_Assigned task_: The line containing "spin-polarized, relaxed in PBEsol" marks the end: restate word for word every line from the first line of the entries below through that one.
(Beginning of Raw data)
Relaxed structures: GeTe

One point defect at a time was put into GeTe: Ge vacancy; Te-on-Ge antisite; Te vacancy. The perfect cell has 32 atoms. Its lattice was held, and the atoms relaxed.

A neutral Ge vacancy in GeTe (R3m), 32-atom cell, relaxed in r2SCAN (VASP):
{"group": "R3m", "cell": {"a": 16.748, "c": 11.033}, "sites": [["Ge", "9b", 0.0051, 0.5026, 0.996], ["Ge", "9b", 0.0825, 0.165, 0.6793], ["Ge", "9b", 0.1659, 0.083, 0.3402], ["Ge", "18c", 0.0041, 0.2505, 0.0115], ["Te", "3a", 0, 0, 0.4737], ["Te", "9b", 0.0001, 0.5001, 0.4744], ["Te", "9b", 0.084, 0.168, 0.1391], ["Te", "9b", 0.1687, 0.0843, 0.8042], ["Te", "18c", 0.0006, 0.2481, 0.4701]]}

A neutral Ge vacancy in GeTe (R3m), 32-atom cell, relaxed in PBEsol (GPAW):
{"group": "R3m", "cell": {"a": 16.625, "c": 10.444}, "sites": [["Ge", "9b", 0.0043, 0.5021, 0.9892], ["Ge", "9b", 0.0814, 0.1628, 0.6724], ["Ge", "9b", 0.1687, 0.0844, 0.3349], ["Ge", "18c", 0.0042, 0.2503, 0.0038], ["Te", "3a", 0, 0, 0.481], ["Te", "9b", 0.0824, 0.1647, 0.1436], ["Te", "9b", 0.1667, 0.3334, 0.8128], ["Te", "9b", 0.1695, 0.0847, 0.8107], ["Te", "18c", 0.0004, 0.25, 0.4779]]}

A neutral Te-on-Ge antisite in GeTe (R3m), 32-atom cell, spin-polarized, relaxed in r2SCAN (VASP):
{"group": "R3m", "cell": {"a": 16.748, "c": 11.033}, "sites": [["Ge", "9b", 0.0035, 0.5017, 0.9972], ["Ge", "9b", 0.0833, 0.1666, 0.6735], ["Ge", "9b", 0.1656, 0.0828, 0.3407], ["Ge", "18c", 0.0005, 0.2509, 0.0112], ["Te", "3a", 0, 0, 0.4741], ["Te", "3a", 0, 0, 0.99], ["Te", "9b", 0.0005, 0.5002, 0.4741], ["Te", "9b", 0.0896, 0.1792, 0.1521], ["Te", "9b", 0.1673, 0.0836, 0.8024], ["Te", "18c", 0.0019, 0.2501, 0.4687]]}

A neutral Te-on-Ge antisite in GeTe (R3m), 32-atom cell, spin-polarized, relaxed in PBEsol (GPAW):
{"group": "R3m", "cell": {"a": 16.625, "c": 10.444}, "sites": [["Ge", "9b", 0.0008, 0.5004, 0.9924], ["Ge", "9b", 0.0839, 0.1678, 0.6682], ["Ge", "9b", 0.1655, 0.0827, 0.3353], ["Ge", "18c", 0.0825, 0.4152, 0.6696], ["Te", "3a", 0, 0, 0.4805], ["Te", "3a", 0, 0, 0.9917], ["Te", "9b", 0.0886, 0.1772, 0.1544], ["Te", "9b", 0.1667, 0.3334, 0.8138], ["Te", "9b", 0.1691, 0.0846, 0.8083], ["Te", "18c", 0.0013, 0.2503, 0.4762]]}

A neutral Te vacancy in GeTe (R3m), 32-atom cell, relaxed in r2SCAN (VASP):
{"group": "R3m", "cell": {"a": 16.748, "c": 11.033}, "sites": [["Ge", "3a", 0, 0, 0.0191], ["Ge", "9b", 0.0784, 0.1569, 0.6804], ["Ge", "9b", 0.1162, 0.0581, 0.3102], ["Ge", "9b", 0.168, 0.3361, 0.3572], ["Ge", "18c", 0.0735, 0.3926, 0.6551], ["Te", "9b", 0.0122, 0.5061, 0.4638], ["Te", "9b", 0.0841, 0.1683, 0.1525], ["Te", "9b", 0.1606, 0.0803, 0.8255], ["Te", "18c", 0.0002, 0.2523, 0.4781]]}

A neutral Te vacancy in GeTe (R3m), 32-atom cell, relaxed in PBEsol (GPAW):
{"group": "R3m", "cell": {"a": 16.625, "c": 10.444}, "sites": [["Ge", "3a", 0, 0, 0.0011], ["Ge", "9b", 0.0028, 0.5014, 0.0093], ["Ge", "9b", 0.0854, 0.1707, 0.669], ["Ge", "9b", 0.1182, 0.0591, 0.3202], ["Ge", "18c", 0.0801, 0.3995, 0.6518], ["Te", "9b", 0.0066, 0.5033, 0.4824], ["Te", "9b", 0.0847, 0.1694, 0.1511], ["Te", "9b", 0.165, 0.0825, 0.8249], ["Te", "18c", 0.0873, 0.4168, 0.1507]]}

Relaxed structures: Pt2CuAl

One point defect at a time was put into Pt2CuAl: Cu vacancy; Al-on-Cu antisite; Pt vacancy. The perfect cell has 32 atoms. Its lattice was held, and the atoms relaxed.

A neutral Cu vacancy in Pt2CuAl (P4/mmm), 32-atom cell, relaxed in PBE (VASP):
{"group": "I4/mmm", "cell": {"a": 7.995, "c": 14.131}, "sites": [["Al", "8f", 0.25, 0.25, 0.25], ["Al", "8h", 0.2452, 0.2452, 0.5], ["Cu", "2a", 0, 0, 0], ["Cu", "4c", 0, 0.5, 0], ["Cu", "4d", 0, 0.5, 0.25], ["Cu", "4e", 0, 0, 0.2505], ["Pt", "16n", 0, 0.2479, 0.3761], ["Pt", "16n", 0, 0.2499, 0.1243]]}

A neutral Al-on-Cu antisite in Pt2CuAl (P4/mmm), 32-atom cell, relaxed in PBE (VASP):
{"group": "I4/mmm", "cell": {"a": 7.995, "c": 14.131}, "sites": [["Al", "2b", 0, 0, 0.5], ["Al", "8f", 0.25, 0.25, 0.25], ["Al", "8h", 0.2418, 0.2418, 0], ["Cu", "2a", 0, 0, 0], ["Cu", "4c", 0, 0.5, 0], ["Cu", "4d", 0, 0.5, 0.25], ["Cu", "4e", 0, 0, 0.2514], ["Pt", "16n", 0, 0.2494, 0.3784], ["Pt", "16n", 0, 0.2504, 0.1267]]}

A neutral Pt vacancy in Pt2CuAl (P4/mmm), 32-atom cell, relaxed in PBE (VASP):
{"group": "Immm", "cell": {"a": 7.995, "b": 7.995, "c": 14.131}, "sites": [["Al", "8m", 0.2461, 0.5, 0.3772], ["Al", "8m", 0.2483, 0, 0.3747], ["Cu", "8l", 0, 0.2516, 0.1248], ["Cu", "8l", 0, 0.2559, 0.3782], ["Pt", "2a", 0, 0, 0], ["Pt", "2c", 0, 0, 0.5], ["Pt", "2d", 0, 0.5, 0], ["Pt", "4i", 0, 0, 0.2485], ["Pt", "4j", 0, 0.5, 0.2523], ["Pt", "8k", 0.25, 0.25, 0.25], ["Pt", "8n", 0.2481, 0.2547, 0.5]]}

Relaxed structures: InGaMgO4

In InGaMgO4, every In atom was replaced by Al or Sc. Each began in the structure of InGaMgO4, and the atoms and the lattice relaxed within its symmetry.

AlGaMgO4 (R3m), relaxed in LDA (CP2K):
{"group": "R3m", "cell": {"a": 3.133, "c": 25.142}, "sites": [["Al", "3a", 0, 0, 0.9964], ["Ga", "3a", 0, 0, 0.2151], ["Mg", "3a", 0, 0, 0.7777], ["O", "3a", 0, 0, 0.1361], ["O", "3a", 0, 0, 0.2943], ["O", "3a", 0, 0, 0.6991], ["O", "3a", 0, 0, 0.8813]]}

ScGaMgO4 (R3m), relaxed in PBEsol (VASP):
{"group": "R3m", "cell": {"a": 3.299, "c": 25.045}, "sites": [["Ga", "3a", 0, 0, 0.2135], ["Mg", "3a", 0, 0, 0.7826], ["O", "3a", 0, 0, 0.1349], ["O", "3a", 0, 0, 0.2905], ["O", "3a", 0, 0, 0.7032], ["O", "3a", 0, 0, 0.8779], ["Sc", "3a", 0, 0, 0.9975]]}

ScGaMgO4 (R3m), relaxed in LDA (CP2K):
{"group": "R3m", "cell": {"a": 3.274, "c": 24.929}, "sites": [["Ga", "3a", 0, 0, 0.2138], ["Mg", "3a", 0, 0, 0.782], ["O", "3a", 0, 0, 0.1352], ["O", "3a", 0, 0, 0.2908], ["O", "3a", 0, 0, 0.7025], ["O", "3a", 0, 0, 0.8785], ["Sc", "3a", 0, 0, 0.997]]}

Relaxed structures: Zn0.5625Cd0.4375Se/Zn0.125Mg0.875Se on Zn0.75Cd0.25Se(001)

Each layer is strained to the substrate's lattice, and an alloy is one quasirandom cell.

Bulk Zn0.125Mg0.875Se, strained in its (001) plane (14 Mg, 16 Se and 2 Zn atoms), relaxed in r2SCAN+rVV10:
32
Lattice="8.1515 0 0 0 8.1515 0 0 0 12.1516" pbc="T T T"
Mg 4.08 0.01 0.761
Zn 8.129 0.022 0.783
Mg 4.096 4.069 0.766
Mg 8.144 4.071 0.801
Se 1.979 0.003 2.216
Se 6.159 0.055 2.276
Se 6.11 4.012 2.337
Se 2.052 4.081 2.274
Mg 2.03 2.031 3.766
Zn 6.129 2.018 3.784
Mg 2.021 6.129 3.769
Mg 6.114 6.12 3.776
Se 4.132 2.021 5.242
Se 8.101 2.036 5.259
Se 4.067 6.109 5.298
Se 8.147 6.114 5.309
Mg 4.083 0.001 6.817
Mg 8.142 0.007 6.818
Mg 4.1 4.052 6.821
Mg 8.147 4.067 6.821
Se 2.035 0.017 8.341
Se 2.039 4.083 8.356
Se 6.129 4.067 8.377
Se 6.114 8.143 8.353
Mg 2.031 2.04 9.891
Mg 6.139 2.013 9.895
Mg 2.01 6.14 9.897
Mg 6.121 6.12 9.896
Se 4.084 2.041 11.388
Se 4.073 6.114 11.402
Se 0.006 1.992 11.458
Se 8.134 6.174 11.478

A superlattice of the two layers (11 Cd, 20 Mg, 48 Se and 17 Zn atoms), relaxed in r2SCAN:
96
Lattice="8.1515 0 0 0 8.1515 0 0 0 36.0994" pbc="T T T"
Zn 0.01 0.026 0.62
Zn 4.065 0.038 0.596
Cd 4.055 4.042 0.629
Zn 0.007 4.034 0.668
Se 6.104 0.009 1.95
Se 2.045 0.106 2.015
Se 6.206 4.079 2.126
Se 1.936 3.959 2.194
Zn 2.017 1.965 3.627
Cd 2.024 6.17 3.633
Cd 6.115 1.978 3.686
Cd 6.122 6.187 3.678
Se 0.124 1.909 5.177
Se 3.937 1.925 5.159
Se 0.011 6.22 5.32
Se 4.059 6.221 5.301
Zn 0.037 0.036 6.749
Zn 4.023 0.043 6.745
Cd 0.049 4.02 6.74
Cd 4.022 4.028 6.74
Se 6.115 0.126 8.078
Se 2.02 0.009 8.214
Se 6.112 3.964 8.317
Se 2.035 4.082 8.452
Zn 2.018 1.979 9.71
Zn 6.135 1.97 9.703
Zn 2.016 6.188 9.712
Cd 6.143 6.193 9.702
Se 4.074 1.909 11.047
Se 0.003 2.007 11.133
Se 3.962 6.236 11.17
Se 0.119 6.127 11.259
Zn 0.036 0.032 12.604
Zn 4.027 0.04 12.614
Zn 0.046 4.028 12.57
Cd 4.025 4.032 12.595
Se 6.111 0.008 13.908
Se 6.232 4.078 14.006
Se 2.028 0.114 14.06
Se 1.912 3.956 14.162
Zn 1.991 1.998 15.634
Cd 6.143 2.007 15.613
Cd 1.998 6.144 15.625
Cd 6.154 6.157 15.6
Se 3.968 2.04 17.088
Se 0.092 1.966 17.198
Se 4.092 6.111 17.218
Se 8.135 6.18 17.327
Zn 0.007 0.038 18.724
Mg 4.075 0.041 18.665
Mg 0.004 4.036 18.703
Mg 4.075 4.036 18.669
Se 2.004 0.008 20.155
Se 6.158 0.077 20.175
Se 6.106 4.002 20.218
Se 2.05 4.072 20.194
Mg 2.034 2.032 21.69
Zn 6.127 2.028 21.691
Mg 2.031 6.124 21.682
Mg 6.123 6.123 21.657
Se 4.134 2.031 23.152
Se 8.1 2.04 23.164
Se 4.084 6.115 23.187
Se 8.145 6.114 23.199
Mg 4.09 0.004 24.703
Mg 8.139 0.007 24.706
Mg 4.093 4.067 24.708
Mg 8.141 4.071 24.712
Se 2.039 0.007 26.223
Se 2.037 4.076 26.239
Se 6.114 8.149 26.243
Se 6.12 4.075 26.258
Mg 2.033 2.032 27.769
Mg 6.124 2.026 27.773
Mg 2.028 6.128 27.775
Mg 6.12 6.122 27.777
Se 0 1.997 29.318
Se 4.08 2.043 29.28
Se 4.081 6.109 29.294
Se 8.143 6.16 29.332
Mg 4.095 0.009 30.801
Zn 8.139 0.012 30.775
Mg 4.097 4.067 30.819
Mg 8.139 4.069 30.815
Se 1.969 8.145 32.217
Se 6.193 0.037 32.289
Se 2.038 4.085 32.304
Se 6.123 4.035 32.379
Mg 1.997 2.014 33.758
Zn 6.161 2.008 33.776
Mg 1.996 6.141 33.788
Mg 6.162 6.137 33.838
Se 4.127 1.931 35.153
Se 8.105 2.045 35.299
Se 4.056 6.222 35.256
Se 0.028 6.094 35.403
(End of Raw data)
_Expected answer_:
Relaxed structures: GeTe

One point defect at a time was put into GeTe: Ge vacancy; Te-on-Ge antisite; Te vacancy. The perfect cell has 32 atoms. Its lattice was held, and the atoms relaxed.

A neutral Ge vacancy in GeTe (R3m), 32-atom cell, relaxed in r2SCAN (VASP):
{"group": "R3m", "cell": {"a": 16.748, "c": 11.033}, "sites": [["Ge", "9b", 0.0051, 0.5026, 0.996], ["Ge", "9b", 0.0825, 0.165, 0.6793], ["Ge", "9b", 0.1659, 0.083, 0.3402], ["Ge", "18c", 0.0041, 0.2505, 0.0115], ["Te", "3a", 0, 0, 0.4737], ["Te", "9b", 0.0001, 0.5001, 0.4744], ["Te", "9b", 0.084, 0.168, 0.1391], ["Te", "9b", 0.1687, 0.0843, 0.8042], ["Te", "18c", 0.0006, 0.2481, 0.4701]]}

A neutral Ge vacancy in GeTe (R3m), 32-atom cell, relaxed in PBEsol (GPAW):
{"group": "R3m", "cell": {"a": 16.625, "c": 10.444}, "sites": [["Ge", "9b", 0.0043, 0.5021, 0.9892], ["Ge", "9b", 0.0814, 0.1628, 0.6724], ["Ge", "9b", 0.1687, 0.0844, 0.3349], ["Ge", "18c", 0.0042, 0.2503, 0.0038], ["Te", "3a", 0, 0, 0.481], ["Te", "9b", 0.0824, 0.1647, 0.1436], ["Te", "9b", 0.1667, 0.3334, 0.8128], ["Te", "9b", 0.1695, 0.0847, 0.8107], ["Te", "18c", 0.0004, 0.25, 0.4779]]}

A neutral Te-on-Ge antisite in GeTe (R3m), 32-atom cell, spin-polarized, relaxed in r2SCAN (VASP):
{"group": "R3m", "cell": {"a": 16.748, "c": 11.033}, "sites": [["Ge", "9b", 0.0035, 0.5017, 0.9972], ["Ge", "9b", 0.0833, 0.1666, 0.6735], ["Ge", "9b", 0.1656, 0.0828, 0.3407], ["Ge", "18c", 0.0005, 0.2509, 0.0112], ["Te", "3a", 0, 0, 0.4741], ["Te", "3a", 0, 0, 0.99], ["Te", "9b", 0.0005, 0.5002, 0.4741], ["Te", "9b", 0.0896, 0.1792, 0.1521], ["Te", "9b", 0.1673, 0.0836, 0.8024], ["Te", "18c", 0.0019, 0.2501, 0.4687]]}

A neutral Te-on-Ge antisite in GeTe (R3m), 32-atom cell, spin-polarized, relaxed in PBEsol (GPAW):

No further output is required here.